Signs of Beijing’s unease over the rally’s speed emerged late Thursday, when a pair of government-owned funds announced plans to trim holdings of stocks that soared this week. On Friday the state-run China Economic Times warned about the dangers of a “crazy” bull market, while Caixin reported that regulators had asked mutual fund companies to cap the size of new products.
Traders said the moves amounted to a warning from Chinese officialdom that the country’s world-beating equity boom has gone too far, too fast. While cheerleading from state-run media helped ignite gains at the end of last month, authorities appear keen to engineer a steady bull market rather than a repeat of the bubble that ended in a $5 trillion crash five years ago.
“The signal could not be clearer — stocks have just become too hot for the regulators’ liking,” said Niu Chunbao, a fund manager at Shanghai Wanji Asset Management Co. “A slight dip or so may put their minds more at ease at this point.”
The SSE 50 Index of Shanghai’s largest stocks fell as much as 3% Friday. The gauge had closed Thursday within 2 percentage points of its intraday peak in 2015.

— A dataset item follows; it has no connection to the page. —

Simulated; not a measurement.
{"formula": "Mg2SnSiAs4", "space_group": "I-4", "property": "point defect", "of": {"defect": "Mg vacancy", "site": ["Mg", "2c", 0, 0.5, 0.25]}, "method": {"name": "HSE06 supercell at one k-point, with the atoms held where r²SCAN+rVV10 left them after a search in PBEsol, and corrected for its size", "program": "VASP 6.6.1, with our DFT code for the band gap and the permittivities, and pydefect 0.10.1 for the correction"}, "notes": ["Charges from +2 to −2 were calculated, in a supercell of 48 atoms whose images lie 11.0 Å apart. There, at one mean-value k-point, away from Γ, VASP relaxed 26 defect structures with PBEsol, and then, with r²SCAN+rVV10, the best at each charge that the defect held. A relaxation stops, often at its first step in the second functional, once it is predicted to gain under 4 meV more in the first or 8 meV in the second, and that gain is counted. One that runs out of steps may have up to 50 meV left. The size correction (after Kumagai and Oba) uses a static permittivity of 11.3 to 11.8 by axis. Of two sites it is on the one that is lowest at a charge of −2, by 0.04 eV in PBEsol. Its other charges were started only there, and on another site its levels may differ.", "At a charge of 0 or above, the vacancy's holes can bond the anions around it in many ways. So further starting structures brought those anions together, or moved one towards the empty site. The most promising new structures, if any, were also relaxed in r²SCAN+rVV10, and count where it finds them clearly lower. A still lower one isn't ruled out.", "The remaining notes are on the crystal's structure and ground state.", "The gap in r²SCAN+rVV10 is typically 20 to 30% too narrow, by our tests."], "caution": "Some of these results are doubtful; see the notes after them.", "structure": {"cell": {"a": 5.979, "c": 11.294}, "sites": [["Mg", "2a", 0, 0, 0], ["Mg", "2c", 0, 0.5, 0.25], ["Sn", "2b", 0, 0, 0.5], ["Si", "2d", 0, 0.5, 0.75], ["As", "8g", 0.2297, 0.268, 0.8665]], "relaxed_in": "r²SCAN+rVV10", "starting_structure": "a calculated one from the Open Quantum Materials Database"}, "values": {"host_band_gap_eV": 1.89, "stable_charges": [2, -1, -2], "further_charges_may_be_stable": true, "transition_levels": [{"charges": "+2/-1", "above_valence_band_eV": null, "below_conduction_band_eV": null}, {"charges": "-1/-2", "above_valence_band_eV": null, "below_conduction_band_eV": null}]}, "ground_state": {"method": "r²SCAN+rVV10", "program": "our DFT code", "energy_above_hull_meV_per_atom": 3, "magnetic_order": "none"}, "notes_on_the_results": {"notes": ["VASP then ran HSE06 on five of the defect's structures and on the perfect cell, with the atoms held. Those are the states that were stable in r²SCAN or might become so, and the hybrid hasn't tested any other charge. The valence-band top is the perfect cell's highest level, moved by r²SCAN's step from its k-point to the true top, and the gap of 1.9 eV is HSE06's by our DFT code. These values leave out spin–orbit coupling, which narrows the ground state's gap by 0.06 eV.", "A carrier is widely spread in the hybrid. In so small a cell its exchange with itself and the size correction then make its level too deep, so that isn't settled. In our tests such acceptors came out 0.15 to 0.35 eV deeper than measured.", "As the Fermi level rises through the gap, the defect's charge goes from +2 to −1, then −2. (+2/−1) isn't settled, and came out 0.53 eV above the valence-band top and 1.36 eV below the conduction-band bottom. It takes more than one electron at once (negative U), and there the charge +1 lies 0.19 eV higher and 0 lies 0.06 eV higher. (−1/−2) isn't settled, and came out 0.79 eV above the valence-band top and 1.10 eV below the conduction-band bottom.", "Counting from the valence-band top, the study from r²SCAN+rVV10's energies, in the same gap, has (+2/−1) at 0.48 eV; (−1/−2) at 0.62 eV.", "At a charge of −2, its 4 nearest As (at first 2.63 Å away) move about 0.25 Å inwards. At a charge of −1, with one unpaired electron and 56% of the atoms' spin on three As, its 4 nearest As (at first 2.63 Å away) move about 0.25 Å inwards. At a charge of +2, one As atom nearby moves 2.6 Å, into the empty site, and then has 3 As at 2.49 to 2.57 Å.", "At a charge of −1 a carrier has a wide orbital, which in so small a cell gains up to 0.11 eV too much by exchange with itself, so it may be bound that much less.", "At a charge of +2 it has in effect become As on Mg's site beside a vacancy of As. No barrier to that change was calculated, so a plain vacancy may persist, with other levels. Only the nearest neighbours are listed, so longer bonds may be left out.", "The study in r²SCAN has these doubts, which the hybrid hasn't tested. With the Fermi level at the valence-band top, Sn on Mg's site and a distant vacancy of Sn together cost 0.9 eV less, so there this vacancy may turn into such a pair."], "on_the_method": {"known_error": "This sort of defect wasn't checked systematically, but donors' levels deeper than 0.1 eV were 0.3 eV from measured ones on average, and anion vacancies' 0.5 eV."}}, "run_times": {"this_property": ["Our DFT code, r²SCAN single point, 2 runs (8 atoms): 8 s (4×4×4 k-mesh) and 13 s (200 k-points) on 4 vCPUs (AMD EPYC).", "Our DFT code, r²SCAN single point with band energies, 2 runs (8 atoms, 4×4×4 k-mesh): 10 s (bands at 18 k-points) and 19 s (bands at 62 k-points) on 4 vCPUs (AMD EPYC).", "Our DFT code, HSE06 single point with band energies (8 atoms, 4×4×4 k-mesh, bands at 3 k-points): 59 s on 16 vCPUs (AMD EPYC).", "Our DFT code, r²SCAN single point with band energies (8 atoms, 5×5×5 k-mesh, bands at 4 k-points): 9 s on 4 vCPUs (AMD EPYC).", "Our DFT code, r²SCAN DFPT Γ-point phonons, permittivity and Born charges with their ground state (8 atoms, 75 k-points, 7×7×7 k-mesh for the density and further k-points of its own for the field's response): 69 s on 16 vCPUs (AMD EPYC).", "pydefect, finite-size charge corrections, 28 runs: 1 to 3 s each on 4 vCPUs (AMD EPYC), summing to 63 s.", "Its runs, timed or not, include those on the perfect crystal, and the semilocal search for the defect's structures."]}}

China’s National Council for Social Security Fund — the country’s national pension fund — said it intends to sell a stake of as much as 2% in People’s Insurance Company (Group) of China Ltd. The fund, which oversees about 2.2 trillion yuan ($314 billion) in assets, said the sale was part of its “regular divesting activities.”
The National Integrated Circuit Industry Investment Fund Co. — a far smaller state-backed semiconductor fund aimed at fostering China’s homegrown chipmakers — announced plans to offload shares in three firms. Textile maker Wuxi Taiji Industry Co., Shenzhen Goodix Technology Co., and Beijing BDStar Navigation Co. fell at least 2.5%.
The role of state-backed funds in China’s market landscape became apparent during the 2015 stock rout, when firms like China Securities Finance Corp. and Central Huijin Investment Ltd. worked to counter big equity losses.
Chinese stocks had added about $1 trillion in value this week — far outpacing gains in every other market worldwide. Signs of euphoria among the nation’s investing masses are popping up everywhere: turnover has soared, margin debt has risen at the fastest pace since 2015 and online trading platforms have struggled to keep up.
The securities regulator had already taken some steps to limit speculative behavior, publishing a list of 258 illegal margin financing platforms on Wednesday. It also warned investors to stay away from the unauthorized platforms.
Foreign investors turned net sellers of Chinese shares for the first time this month on Friday, dumping a net 4.6 billion yuan as of 2:47 p.m. local time. They had pumped a net 63 billion yuan across the border via exchange links in July.